Exercise brief
Exactly reproduce the lines from the top of the entries below through the line containing "The starting structure", with both ends included.

Data to process
Mg2Cr2Zr2O9 (P-3c1)

The starting structure is that of Mn2Zn2Nb2O9 (P3c1), with Mn replaced by Cr, Nb replaced by Zr, and Zn replaced by Mg.

VASP relaxed the atoms and the lattice in PBE+U, with PBE PAW potentials (O, Mg, Cr_pv, Zr_sv), a 520 eV cutoff, Gaussian smearing of 0.05 eV, U = 3.7 eV on Cr d and 5×5×2 k-points along the computed cell's own vectors. r2SCAN was run once at that geometry, with no U, from the same starting spins. Its potential for Cr has the 3p shell in the core. The spins are collinear and spin–orbit coupling is left out, so no moment has an orbital part. An atom's moment is the part within a sphere round it, so the atoms' moments needn't add up to the cell's. In a test, such moments on V to Ni lay typically 0.2 to 0.4 μB from measured ordered moments. In a test, a search of spin orders like the one below ended with antiparallel spins for three in four known antiferromagnets, and with parallel ones for seven in eight ferromagnets.

Computing times, on virtual CPUs of a shared Intel Xeon server
Method | k-points | Work | Runs | Total CPU time
PBE+U (VASP) | 5×5×2 | 1 cell of 30 atoms, relaxed | 6 | 2.2 h
r2SCAN (VASP) | 5×5×2 | 1 cell of 30 atoms, fixed geometry | 1 | 40 min
A total includes any relaxation, mostly from another method's geometry, and further runs for band edges, spin states, other properties or references, whose cells and meshes can differ.

The PBE+U formation energy is against the pure elements, each relaxed by the same method but with no U on Cr. It includes the fitted corrections of Wang et al. (2021) that the Materials Project uses: −0.687 eV for each O and −1.999 eV for each Cr. In a test on known compounds, such values lay typically 0.05 eV per atom from measured enthalpies, and over 0.18 in one case of ten. It doesn't show whether the crystal is stable against other compounds.

Property | Method and value
Net spin moment of the 30-atom cell | PBE+U gives 0.00 μB, r2SCAN gives 0.00 μB
Formation energy | PBE+U gives −3.126 eV/atom
Volume | PBE+U gives 11.30 Å³ per atom

In PBE+U the state given has antiparallel spins that cancel, and a gap at the computed k-points. Its spins started with sizes of 4 μB on Cr. The crystal was first relaxed from a start with parallel spins, and two other patterns of signs were then tried at that geometry. The lower lay 6 meV per atom of Cr below the first state, so it was relaxed in its turn and is the one given. The first had parallel spins, with a net moment of 12.00 μB for this cell. So small a difference leaves the true order open. The relaxation kept the symmetry of the atoms and their starting spins. Any distortions of under 0.02 Å were then averaged out. The crystal started in the space group P3c1 and ended in P-3c1. That change may belong to this one state at 0 K, and need not be seen in a sample.

The crystal is trigonal (P-3c1). Its 30-atom cell in JSON:
{"lattice_angstrom": [[5.2468, 0.0, 0.0], [-2.6234, 4.5439, 0.0], [0.0, 0.0, 14.2208]], "species": ["O", "O", "O", "O", "O", "O", "O", "O", "O", "O", "O", "O", "O", "O", "O", "O", "O", "O", "Mg", "Mg", "Mg", "Mg", "Cr", "Cr", "Cr", "Cr", "Zr", "Zr", "Zr", "Zr"], "fractional": [[0.6556, 0.6329, 0.5824], [0.0, 0.7064, 0.753], [0.6329, 0.9773, 0.4236], [0.3444, 0.3671, 0.4236], [0.9773, 0.3444, 0.5824], [0.7064, 0.7064, 0.253], [0.0227, 0.3671, 0.9236], [0.3671, 0.0227, 0.5824], [0.3671, 0.3444, 0.0824], [0.0227, 0.6556, 0.4236], [0.6329, 0.6556, 0.9236], [0.6556, 0.0227, 0.0824], [0.7064, 0.0, 0.753], [0.2936, 0.2936, 0.753], [0.2936, 0.0, 0.253], [0.9773, 0.6329, 0.0824], [0.0, 0.2936, 0.253], [0.3444, 0.9773, 0.9236], [0.6667, 0.3333, 0.6992], [0.3333, 0.6667, 0.3068], [0.3333, 0.6667, 0.8068], [0.6667, 0.3333, 0.1992], [0.3333, 0.6667, 0.0117], [0.3333, 0.6667, 0.5117], [0.6667, 0.3333, 0.9943], [0.6667, 0.3333, 0.4943], [0.0, 0.0, 0.6457], [0.0, 0.0, 0.1457], [0.0, 0.0, 0.8603], [0.0, 0.0, 0.3603]]}

Spin moments in μB, in the same order of atoms:
PBE+U: 0.00 0.00 0.00 0.00 0.00 0.00 0.00 0.00 0.00 0.00 0.00 0.00 0.00 0.00 0.00 0.00 0.00 0.00 0.00 0.00 0.00 0.00 2.92 2.92 −2.92 −2.92 0.00 0.00 0.00 0.00
r2SCAN: 0.00 0.00 0.00 0.00 0.00 0.00 0.00 0.00 0.00 0.00 0.00 0.00 0.00 0.00 0.00 0.00 0.00 0.00 0.00 0.00 0.00 0.00 2.86 2.86 −2.86 −2.86 0.00 0.00 0.00 0.00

Answer for the task
Mg2Cr2Zr2O9 (P-3c1)

The starting structure is that of Mn2Zn2Nb2O9 (P3c1), with Mn replaced by Cr, Nb replaced by Zr, and Zn replaced by Mg.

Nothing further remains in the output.